I hate being ill. I am so frustrated. That’s never going to change, and nor should it, for it is this dissatisfaction that drives me to do everything in my power to get well again. But I cannot dismiss this phase in my life as a time only of waiting. I cannot tell myself that this is a time to be unhappy, because this isn’t the life I want – but that one day I will get the life I want, and only then I am allowed to be happy.

One day, I will get the life I want. But I can be happy now.

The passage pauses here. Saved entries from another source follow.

Relaxed crystal structures

ZrCuH3 (Cmcm), relaxed in r2SCAN:
{"group": "Cmcm", "cell": {"a": 3.612, "b": 10.605, "c": 4.254}, "sites": [["Zr", "4c", 0, 0.1467, 0.25], ["Cu", "4c", 0, 0.4364, 0.25], ["H", "4c", 0, 0.9392, 0.25], ["H", "8f", 0, 0.3123, 0.5104]]}

ZrV2H3 (R-3m), relaxed in r2SCAN:
{"group": "R-3m", "cell": {"a": 5.506, "c": 13.002}, "sites": [["Zr", "6c", 0, 0, 0.1262], ["V", "3b", 0, 0, 0.5], ["V", "9e", 0.5, 0, 0], ["H", "18h", 0.8675, 0.1325, 0.2521]]}

ZrReH6 (R3m), relaxed in r2SCAN:
{"group": "R3m", "cell": {"a": 4.691, "c": 22.651}, "sites": [["Zr", "3a", 0, 0, 0], ["Zr", "3a", 0, 0, 0.4985], ["Re", "3a", 0, 0, 0.1278], ["Re", "3a", 0, 0, 0.6234], ["H", "9b", 0.1444, 0.8556, 0.8292], ["H", "9b", 0.1644, 0.8356, 0.3378], ["H", "9b", 0.166, 0.834, 0.0786], ["H", "9b", 0.1818, 0.8182, 0.5828]]}

ZrOsH6 (F-43m), relaxed in r2SCAN:
{"group": "F-43m", "cell": {"a": 6.483}, "sites": [["Zr", "4c", 0.25, 0.25, 0.25], ["Os", "4a", 0, 0, 0], ["H", "24f", 0.2615, 0, 0]]}

ZrIrH6 (F-43m), relaxed in r2SCAN:
{"group": "F-43m", "cell": {"a": 6.531}, "sites": [["Zr", "4c", 0.25, 0.25, 0.25], ["Ir", "4a", 0, 0, 0], ["H", "24f", 0.2586, 0, 0]]}

ZrV2H3 (Cc), relaxed in r2SCAN:
{"group": "Cc", "cell": {"a": 7.739, "b": 7.693, "c": 5.458, "beta": 135.17}, "sites": [["Zr", "4a", 0, 0.1184, 0.25], ["V", "4a", 0.0226, 0.5002, 0.012], ["V", "4a", 0.7619, 0.246, 0.5036], ["H", "4a", 0.8091, 0.4783, 0.5475], ["H", "4a", 0.0124, 0.2699, 0.9647], ["H", "4a", 0.1913, 0.3064, 0.6228]]}

ZrV2H3 (C2), relaxed in r2SCAN:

I went through a long phase of not being happy about my birthday when I was younger. I didn’t want the attention, and I didn’t like the feeling of things changing, of time moving forward, of eras ending. A few years ago, I at last reached a brief pinnacle where I thought I might be able to be happy about them again. And then I got ill, and suddenly 23, 24, 25 started to represent years ‘wasted’, ages where I ought not to be still jobless and living at home, ages where others have achieved ‘so much more than me’. Little good comes from me comparing myself to others, but if I am going to, I will say this: some of my peers have their own homes by now. Some are in brilliant careers. Many have travelled to places I have only dreamed of. Outside the circle of those I know, there are people my age with six-figure book deals, hundreds of thousands of followers online, huge spheres of influence. But there are also plenty of people my age who, like me, have none of these things. And that is ok, because life is not a race; we move at the pace it has dealt us, and at the pace which works best for us.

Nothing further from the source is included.